Home | About | Sematext search-lucene.com search-hadoop.com
 Search Hadoop and all its subprojects:

Switch to Threaded View
MapReduce, mail # user - Backup node crashed with NPE and failed to restart


Copy link to this message
-
Re: Backup node crashed with NPE and failed to restart
Harsh J 2012-10-24, 14:58
Hi,

First off, do not use 0.21, it is unsupported/unmaintained. Use 2.x if
you want HA-NN capabilities. See
http://hadoop.apache.org/docs/current/hadoop-yarn/hadoop-yarn-site/HDFSHighAvailability.html.

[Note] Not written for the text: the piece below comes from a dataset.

0.0, 0.464], ["C", 0.1667, 0.1667, 0.464], ["C", 0.3333, 0.5, 0.464], ["C", 0.5, 0.8333, 0.464], ["C", 0.5, 0.3333, 0.464], ["C", 0.6667, 0.6667, 0.464], ["C", 0.8333, 0.0, 0.464], ["C", 0.6667, 0.1667, 0.464], ["C", 0.8333, 0.5, 0.464], ["C", 0.0, 0.8333, 0.464], ["C", 0.0, 0.3333, 0.464], ["Si", 0.1667, 0.6667, 0.4237], ["Si", 0.3333, 0.0, 0.4237], ["Si", 0.1667, 0.1667, 0.4237], ["Si", 0.3333, 0.5, 0.4237], ["Si", 0.5, 0.8333, 0.4237], ["Si", 0.5, 0.3333, 0.4237], ["Si", 0.6667, 0.6667, 0.4237], ["Si", 0.8333, 0.0, 0.4237], ["Si", 0.6667, 0.1667, 0.4237], ["Si", 0.8333, 0.5, 0.4237], ["Si", 0.0, 0.8333, 0.4237], ["Si", 0.0, 0.3333, 0.4237], ["C", 1.0, 0.5, 0.4104], ["C", 0.1667, 0.8333, 0.4104], ["C", 0.0, 0.0, 0.4104], ["C", 0.1667, 0.3333, 0.4104], ["C", 0.3333, 0.6667, 0.4104], ["C", 0.3333, 0.1667, 0.4104], ["C", 0.5, 0.5, 0.4104], ["C", 0.6667, 0.8333, 0.4104], ["C", 0.5, 1.0, 0.4104], ["C", 0.6667, 0.3333, 0.4104], ["C", 0.8333, 0.6667, 0.4104], ["C", 0.8333, 0.1667, 0.4104], ["Si", 1.0, 0.5, 0.3699], ["Si", 0.1667, 0.8333, 0.3699], ["Si", 0.0, 0.0, 0.3699], ["Si", 0.1667, 0.3333, 0.3699], ["Si", 0.3333, 0.6667, 0.3699], ["Si", 0.3333, 0.1667, 0.3699], ["Si", 0.5, 0.5, 0.3699], ["Si", 0.6667, 0.8333, 0.3699], ["Si", 0.5, 1.0, 0.3699], ["Si", 0.6667, 0.3333, 0.3699], ["Si", 0.8333, 0.6667, 0.3699], ["Si", 0.8333, 0.1667, 0.3699], ["C", 0.1667, 0.6667, 0.3565], ["C", 0.3333, 0.0, 0.3565], ["C", 0.1667, 0.1667, 0.3565], ["C", 0.3333, 0.5, 0.3565], ["C", 0.5, 0.8333, 0.3565], ["C", 0.5, 0.3333, 0.3565], ["C", 0.6667, 0.6667, 0.3565], ["C", 0.8333, 0.0, 0.3565], ["C", 0.6667, 0.1667, 0.3565], ["C", 0.8333, 0.5, 0.3565], ["C", 0.0, 0.8333, 0.3565], ["C", 0.0, 0.3333, 0.3565], ["H", 0.1667, 0.6667, 0.3336], ["H", 0.3333, 0.0, 0.3336], ["H", 0.1667, 0.1667, 0.3336], ["H", 0.3333, 0.5, 0.3336], ["H", 0.5, 0.8333, 0.3336], ["H", 0.5, 0.3333, 0.3336], ["H", 0.6667, 0.6667, 0.3336], ["H", 0.8333, 0.0, 0.3336], ["H", 0.6667, 0.1667, 0.3336], ["H", 0.8333, 0.5, 0.3336], ["H", 0.0, 0.8333, 0.3336], ["H", 0.0, 0.3333, 0.3336], ["Si", 0.0077, 0.5039, 0.001], ["Si", 0.1692, 0.8356, 0.9982], ["Si", 0.0032, 0.9986, 0.9966], ["Si", 0.1642, 0.3319, 0.9983], ["Si", 0.3407, 0.6755, 0.9996], ["Si", 0.3341, 0.1704, 0.0002], ["Si", 0.4973, 0.4995, 0.9989], ["Si", 0.6678, 0.8378, 0.9971], ["Si", 0.5047, 0.0195, 0.9978], ["Si", 0.6763, 0.3449, 0.0023], ["Si", 0.8389, 0.6729, 0.9978], ["Si", 0.837, 0.1702, 0.9976], ["C", 0.1745, 0.6724, 0.0139], ["C", 0.3341, 0.0044, 0.0133], ["C", 0.1673, 0.1676, 0.0133], ["C", 0.3334, 0.5034, 0.0125], ["C", 0.5046, 0.8446, 0.012], ["C", 0.5029, 0.3378, 0.0143], ["C", 0.6659, 0.6683, 0.0116], ["C", 0.8354, 0.0015, 0.0116], ["C", 0.6736, 0.1743, 0.0138], ["C", 0.8405, 0.5087, 0.0145], ["C", 0.003, 0.8362, 0.0131], ["C", 0.0021, 0.3333, 0.014], ["Si", 0.1682, 0.6678, 0.0535], ["Si", 0.3335, 0.0005, 0.0532], ["Si", 0.1661, 0.1661, 0.053], ["Si", 0.3328, 0.5003, 0.053], ["Si", 0.5009, 0.8361, 0.0527], ["Si", 0.5002, 0.3343, 0.0538], ["Si", 0.6666, 0.667, 0.0525], ["Si", 0.834, 0.0002, 0.0522], ["Si", 0.6678, 0.1671, 0.0535], ["Si", 0.8347, 0.5019, 0.0538], ["Si", 0.0006, 0.8341, 0.0528], ["Si", 0.0003, 0.3326, 0.0534], ["C", 0.1667, 0.5, 0.0671], ["C", 0.3333, 0.8333, 0.0671], ["C", 0.1667, 1.0, 0.0671], ["C", 0.3333, 0.3333, 0.0671], ["C", 0.5, 0.6667, 0.0671], ["C", 0.5, 0.1667, 0.0671], ["C", 0.6667, 0.5, 0.0671], ["C", 0.8333, 0.8333, 0.0671], ["C", 0.6667, 1.0, 0.0671], ["C", 0.8333, 0.3333, 0.0671], ["C", 0.0, 0.6667, 0.0671], ["C", 0.0, 0.1667, 0.0671], ["Si", 0.1667, 0.5, 0.1075], ["Si", 0.3333, 0.8333, 0.1075], ["Si", 0.1667, 1.0, 0.1075], ["Si", 0.3333, 0.3333, 0.1075], ["Si", 0.5, 0.6667, 0.1075], ["Si", 0.5, 0.1667, 0.1075], ["Si", 0.6667, 0.5, 0.1075], ["Si", 0.8333, 0.8333, 0.1075], ["Si", 0.6667, 1.0, 0.1075], ["Si", 0.8333, 0.3333, 0.1075], ["Si", 0.0, 0.6667, 0.1075], ["Si", 0.0, 0.1667, 0.1075], ["C", 0.1667, 0.6667, 0.1209], ["C", 0.3333, 0.0, 0.1209], ["C", 0.1667, 0.1667, 0.1209], ["C", 0.3333, 0.5, 0.1209], ["C", 0.5, 0.8333, 0.1209], ["C", 0.5, 0.3333, 0.1209], ["C", 0.6667, 0.6667, 0.1209], ["C", 0.8333, 0.0, 0.1209], ["C", 0.6667, 0.1667, 0.1209], ["C", 0.8333, 0.5, 0.1209], ["C", 0.0, 0.8333, 0.1209], ["C", 0.0, 0.3333, 0.1209], ["Si", 0.1667, 0.6667, 0.1612], ["Si", 0.3333, 0.0, 0.1612], ["Si", 0.1667, 0.1667, 0.1612], ["Si", 0.3333, 0.5, 0.1612], ["Si", 0.5, 0.8333, 0.1612], ["Si", 0.5, 0.3333, 0.1612], ["Si", 0.6667, 0.6667, 0.1612], ["Si", 0.8333, 0.0, 0.1612], ["Si", 0.6667, 0.1667, 0.1612], ["Si", 0.8333, 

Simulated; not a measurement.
{"formula": "BaSc2Ge3O10", "space_group": "P2_1/m", "property": "infrared spectrum", "method": {"name": "r²SCAN, from the harmonic vibrations at Γ and the Born charges", "program": "dft", "known_error": "In our tests of r²SCAN on 200 measured infrared and Raman lines of 41 crystals, half of the frequencies were within 1.6% and nine in ten within 7%, soft ones worst, but no intensity was compared with a measurement."}, "notes": ["By symmetry, the optical modes are 26Ag + 22Bg, seen in Raman spectra alone; and 21Au + 24Bu, seen in infrared spectra alone.", "Only a few kinds of bond are examined in naming a mode's motion, so it may also stretch others.", "The lines are at their harmonic, transverse frequencies. Stability away from Γ wasn't calculated. Intensities are areas, averaged over directions and for a mole of the formula as it's written. A relative one has the largest as 100, and is null where symmetry forbids the line. Brackets give the direction of the field that is absorbed. Only the main shares of the kinetic energy are given.", "The remaining notes are on the crystal's structure and ground state.", "The gap in r²SCAN is typically 20 to 30% too narrow, by our tests."], "caution": "Some of these results are doubtful; see the notes after them.", "structure": {"cell": {"a": 5.455, "b": 12.153, "c": 6.725, "beta": 107.66}, "sites": [["Ba", "2e", 0.2216, 0.25, 0.4681], ["Sc", "4f", 0.1408, 0.6043, 0.169], ["Ge", "2e", 0.4353, 0.25, 0.0204], ["Ge", "4f", 0.3028, 0.5434, 0.7011], ["O", "2e", 0.1229, 0.25, 0.8504], ["O", "2e", 0.7026, 0.25, 0.9314], ["O", "4f", 0.1122, 0.5344, 0.8704], ["O", "4f", 0.122, 0.606, 0.4709], ["O", "4f", 0.4394, 0.1378, 0.1873], ["O", "4f", 0.4707, 0.0767, 0.695]], "relaxed_in": "r²SCAN", "starting_structure": "a guess, made by putting other elements into another crystal's structure, and relaxing or resizing it with learned potentials"}, "values": {"infrared_active_lines": 45, "strongest_line_cm-1": 690, "its_intensity_km_per_mol": 1500, "total_intensity_km_per_mol": 12178, "highest_polar_longitudinal_frequency_cm-1": 892, "lines": [{"frequency_cm-1": 60, "symmetry": "Ag", "relative_intensity": null, "raman_active": true, "kinetic_energy": "Ba 83%"}, {"frequency_cm-1": 69, "symmetry": "Au (∥ b)", "relative_intensity": 2, "raman_active": false, "kinetic_energy": "O 48%, Ge 32%", "motion": "turns Ge₃O₁₀ groups"}, {"frequency_cm-1": 78, "symmetry": "Bu (⊥ b)", "relative_intensity": 6, "raman_active": false, "kinetic_energy": "Ba 66%, O 19%"}, {"frequency_cm-1": 83, "symmetry": "Ag", "relative_intensity": null, "raman_active": true, "kinetic_energy": "Ba 53%, Ge 24%, O 16%"}, {"frequency_cm-1": 84, "symmetry": "Au (∥ b)", "relative_intensity": 0, "raman_active": false, "kinetic_energy": "O 50%, Ge 27%"}, {"frequency_cm-1": 85, "symmetry": "Bg", "relative_intensity": null, "raman_active": true, "kinetic_energy": "Ba 51%, Ge 30%, O 17%"}, {"frequency_cm-1": 102, "symmetry": "Ag", "relative_intensity": null, "raman_active": true, "kinetic_energy": "Ge 42%, O 37%"}, {"frequency_cm-1":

Second, BackupNode/CheckpointNode is also unmaintained actively, and
may soon be removed away in favor of HA NameNodes and the (if not HA)
SecondaryNameNode.

Regarding your metadata, if your NN is still up, issue a "dfsadmin
-saveNamespace" to recreate a good copy of image and edits from the
memory. If your NN was taken down and fails to start anymore, try to
restore from an older checkpoint - do you have one?

On Mon, Oct 22, 2012 at 8:25 PM, rongshen.long
<[EMAIL PROTECTED]> wrote:
> hi,
> I tried to run a backup node on hdfs 0.21 , however the daemon crashed with
> NPE (stack trace as below) and
> left an 'edits.new' file in the $dfs.namenode.name.dir/current diretory .
> After that , I failed to restart the namenode and the backup node because of
> the same exception.
> Could anyone give me a help to recovery the cluster?  Although the NN can be
> restarted by creating an empty 'edits' file ,much data would be lost .
>
> 12/10/09 15:32:45 ERROR namenode.Checkpointer: Throwable Exception in
> doCheckpoint:
> java.lang.NullPointerException
>         at
> org.apache.hadoop.hdfs.server.namenode.FSDirectory.unprotectedSetTimes(FSDirectory.java:1765)
>         at
> org.apache.hadoop.hdfs.server.namenode.FSDirectory.unprotectedSetTimes(FSDirectory.java:1753)
>         at
> org.apache.hadoop.hdfs.server.namenode.FSEditLog.loadEditRecords(FSEditLog.java:708)
>         at
> org.apache.hadoop.hdfs.server.namenode.FSEditLog.loadFSEdits(FSEditLog.java:411)
>         at
> org.apache.hadoop.hdfs.server.namenode.FSEditLog.loadFSEdits(FSEditLog.java:378)
>         at
> org.apache.hadoop.hdfs.server.namenode.FSImage.loadFSEdits(FSImage.java:1209)
>         at
> org.apache.hadoop.hdfs.server.namenode.BackupStorage.loadCheckpoint(BackupStorage.java:158)
>         at
> org.apache.hadoop.hdfs.server.namenode.Checkpointer.doCheckpoint(Checkpointer.java:243)
>         at
> org.apache.hadoop.hdfs.server.namenode.Checkpointer.run(Checkpointer.java:141)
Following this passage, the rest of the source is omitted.